The Lost Garden of Garraiblagh is the story of a garden, interwoven with the stories of the people connected to it. It is a love story, reaching from Victorian times in and around Belfast through to the present day in Northern Ireland.
1869 in Belfast
Amelia Henderson, the strong willed, independent young wife of an up and coming linen manufacturer, has a passion: she wants to create a formal Victorian garden on their newly acquired Garraiblagh estate on the northern outskirts of the fast-growing city. She must learn to work with James Black, the renowned Scottish head gardener and plant hunter, brought to Ireland to oversee her ambitious project.
As the years pass the garden and those living and working in it become bound together by the magic of the place, yet the same time they are forced to deal with pressing events outside the sanctuary of the tranquil garden and its small community of family, gardeners and house staff.
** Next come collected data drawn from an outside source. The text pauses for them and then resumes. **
formula, system, theory, remark, result
gaseous ReS, name: rhenium monosulfide, B2GP-PLYP-D3(BJ)//ωB97X-D3(BJ), not checked against measurements; a ground state's spin is unsure; spin-contaminated, ionisation energy (vertical) 8.17 eV; adiabatic ionization energy (AIE) 8.10 eV
gaseous BF2Cl, name: chlorodifluoroborane, ωB97M-V//ωB97X-D3(BJ), -, ionisation energy (vertical) 12.87 eV; adiabatic ionization energy (AIE) 12.45 eV
gaseous Ga(O2CH)2, name: bis(formato)gallium, r2SCAN-D4//ωB97X-D3(BJ), not checked against measurements, ionisation energy (vertical) 8.63 eV; adiabatic ionization energy (AIE) 7.24 eV; E(neutral) − E(anion) with both at the neutral equilibrium geometry 1.46 eV; adiabatic EA (anion rearranges during geometry optimization) 2.48 eV; vertical detachment energy of the rearranged anion 3.47 eV
gaseous AlMe2(acac), name: (acetylacetonato)dimethylaluminium, r2SCAN-D4//ωB97X-D3(BJ), not checked against measurements, ionisation energy (vertical) 8.08 eV; adiabatic ionization energy (AIE) 7.76 eV; E(neutral) − E(anion) with both at the neutral equilibrium geometry 0.35 eV; AEA 0.79 eV; VDE (anion) 1.03 eV
gaseous nPrCHO, name: butanal, PBE0-D3(BJ)//ωB97X-D3(BJ), -, ionisation energy (vertical) 9.74 eV; adiabatic ionization energy (AIE) 9.50 eV
gaseous n-C3F7I, name: heptafluoro-1-iodopropane, PBE0-D3(BJ)//ωB97X-D3(BJ), -, ionisation energy (vertical) 10.30 eV; adiabatic ionization energy (AIE) 9.97 eV
gaseous Mo(CO)6, name: hexacarbonylmolybdenum, ωB97M-V//ωB97X-D3(BJ), far from the other functionals, ionisation energy (vertical) 8.34 eV; adiabatic ionization energy (AIE) 7.96 eV
gaseous SeH(vinyl), name: hydrido(vinyl)selenium, CCSD(T)//ωB97X-D3(BJ), not checked against measurements, ionisation energy (vertical) 8.74 eV; adiabatic ionization energy (AIE) 8.65 eV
First-principles data

Sn4Ag2Co (C2/m, #12) (on the lattice of PdAg2Sn4) was studied in PET-OMat-S (machine-learned potential), where its shear modulus (Hill average) equals 21.67 GPa, its Young's modulus (Hill average) equals 56.21 GPa, its Poisson's ratio (Hill average) equals 0.297, its longitudinal speed of sound in a polycrystal equals 3.129 km/s, its transverse speed of sound in a polycrystal equals 1.683 km/s and its elastic Debye temperature equals 196.0 K. Bi4TiZr3 (P3m1, #156) was studied in DFT (PBEsol), where its elastic constant C33 equals 122.9 GPa, its elastic constant C44 equals 85.10 GPa, its Poisson's ratio (Hill average) equals 0.315, its longitudinal speed of sound in a polycrystal equals 3.821 km/s, its transverse speed of sound in a polycrystal equals 1.985 km/s and its elastic Debye temperature equals 225.7 K. Within DFT (PBEsol), Pd6TaMg (P4/mmm, #123) is found to have an elastic constant C33 of 240.6 GPa, an elastic constant C44 of 110.9 GPa, a Poisson's ratio (Hill average) of 0.307, a longitudinal speed of sound in a polycrystal of 4.983 km/s, a transverse speed of sound in a polycrystal of 2.632 km/s and an elastic Debye temperature of 355.9 K. Within optPBE-vdW, Mn2Al (I4/mmm) (remark: without LO-TO splitting) is found to have a top optical phonon of 368 cm⁻¹. Nb6TaZr (Amm2, #38) was studied in WC, where its density of states within about 0.2 eV of the Fermi level equals 1.549 states/eV per atom. PuGe3 (Pm-3m) was studied in DFT (PBEsol) (remark: not the ground state), where its energy of formation equals -0.53 eV per atom. Within DFT (PBEsol), GaCuMn2N (P4/mmm, #123) (remark: not the ground state) is found to have a density of states within about 0.2 eV of the Fermi level of 0.553 states/eV per atom, a spin polarisation near the Fermi level of -17.80 % and a largest spin moment on one atom of 1.747 μB. Within MACE-MPA-0 (machine-learned potential), ZnCuY4 (P4/mmm, #123) is found to have a lowest optical phonon at the zone centre (negative if imaginary) of 57.90 cm⁻¹. Within rMS-RPBEl, KCsSe (P4/nmm, #129) (on the lattice of CsTlSe) is found to have a calculated smallest direct gap of 2.648 eV. Within DFT (PBEsol), BiNiBa4O8 (Cmmm, #65) (+1.5% uniaxial strain along [001]) is found to have a volume of 15.8 Å³ per atom. ZnHg2PbTe4 (R3m, #160) was studied in SOGGA, where its volume equals 34.8 Å³ per atom. Within HSE06 hybrid DFT, full-Heusler SnNi2Hf is found to have a bulk modulus of 167 GPa. Cu6Si2O7 (P2/c) was studied in optB88-vdW, where its hole mass (harmonic mean over directions) equals 2.670 m_e. Within DFT (PBEsol), Zn2CaO3 (P3m1, #156) is found to have an energy of formation of -1.87 eV per atom. Within DFT-LDA, Al2CuPt (Cmme, #67) is found to have a density of states within about 0.2 eV of the Fermi level of 0.206 states/eV per atom. MoV2O8 (Cmm2, #35) (+1% biaxial strain in the (010) plane) was studied in DFT (PBEsol), where its calculated band gap equals 0.73 eV. Nb3CuFe2 (P4/mmm) was studied in SevenNet-l3i5 (machine-learned potential) (remark: doubtful: it relaxed to a cell whose proportions differ from the given one's by over 8%; without LO-TO splitting), where its top optical phonon equals 177 cm⁻¹. NiAgPd2Al2 (P3m1) was studied in MACE-MPA-0 (machine-learned potential), where its energy of formation equals -0.54 eV per atom. A nanosheet of NpSO5 (+1.2% biaxial strain in its plane) was studied in DFT (PBEsol), where its largest spin moment on one atom equals 0.768 μB, its energy relative to the unstrained cell equals 1.223 meV/atom and its mean in-plane stress, positive in tension equals 0.557 N/m. PdMn (P4/mmm, #123) (at 3 GPa) was studied in WC (remark: not the ground state; doubtful: the average over energy may be far from the value at the Fermi level itself, and can even change the other way), where its density of states within about 0.2 eV of the Fermi level equals 0.442 states/eV per atom. AlCo3Mo2 (Cmmm, #65) was studied in DFT (PBEsol), where its volume equals 12.2 Å³ per atom. HgSiSbAs (I212121, #24) was studied in PET-MAD-S 1.6 (machine-learned potential) (remark: without LO-TO splitting), where its top optical phonon equals 358 cm⁻¹. CsLi2ICl2 (I-42m, #121) was studied in DFT (PBEsol) (remark: doubtful), where its hole mass (harmonic mean over directions) equals 3.593 m_e. Within r2SCAN meta-GGA, triclinic WCuO4 (P-1, #2) (+3% uniaxial strain along [001], other dimensions held) is found to have a calculated band gap of 0.00 eV. In experiments on unstrained WCuO4 (triclinic, wolframite-related, P-1), the band gap is 2.3 eV (300 K, optical absorption).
DFT results

DFT-r2SCAN run on Mn₂AlSi in I4/mmm finished: rms displacement of Mn along c at 298 K = 0.076 Å, Mn RMS displacement ⊥ c at 298 K = 0.068 Å, rms displacement of Al along c at 298 K = 0.069 Å, Al RMS displacement ⊥ c at 298 K = 0.072 Å, rms displacement of Si along c at 298 K = 0.076 Å, Si RMS displacement ⊥ c at 298 K = 0.068 Å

The garden suffers, as its people do, during the turbulent times that have been experienced in the north of Ireland over the last one hundred and fifty years. The spirits of the past are ever present and the garden itself is a force of nature always seeking to achieve harmony.
During the most recent ‘Troubles’ of the 1970s and 1980s the garden loses its immunity from the outside world. In one awful moment the outside horror visits Garraiblagh. Can the garden recover? Can it once again help negotiate social and political change and difference as the Good Friday Agreement is signed?
Ultimately the novel, the story of Garraiblagh is one of hope.
As I worked on the final drafts of The Lost Garden of Garraiblagh, I saw the need that people have for a connection with the natural world through their gardens. This need to be close to the soil was very evident during lockdowns locally with people queuing to buy plants etc from the garden centres. Throughout history gardens have been created in times of peace – but also as a response to traumatic events. There is no doubt they help our mental and physical health in times of stress. My MSc dissertation in Peace and Conflict Studies focussed on the peace-building powers of gardens around the world. I became fascinated by the history of gardens constructed in some of the most depressing and difficult of situations, such as the trenches and nursing stations of World War I.
Practically, I needed to adapt the way I did things. Simple things like art materials for the illustrations had to be sourced on-line rather than buying locally or travelling to Belfast. Several drafts had to be printed, and I worried that printing paper might become difficult to obtain.
Yet I was lucky in my writing of Garraiblagh. It was enormously helpful to have beta readers who kindly agreed to read the final draft and provide me with feedback. I will always be grateful to them.
My editor was my husband Willie, who is himself a writer and currently working on his MA in Creative Writing. He carried out close reading of the text and recommended several helpful changes. He then had the onerous task of formatting the text and images for publication. No mean feat: especially when there are so many illustrations and the book is quite lengthy (150,000 words). It was work that he may not have been able to do in the timescale, without lockdown.
When The Lost Garden of Garraiblagh was published in October 2020 I had hoped to be able to mark the event by giving readings in various locations. That is still something I plan to do when lockdown is lifted. I was very pleased that LibrariesNI bought several copies of the book.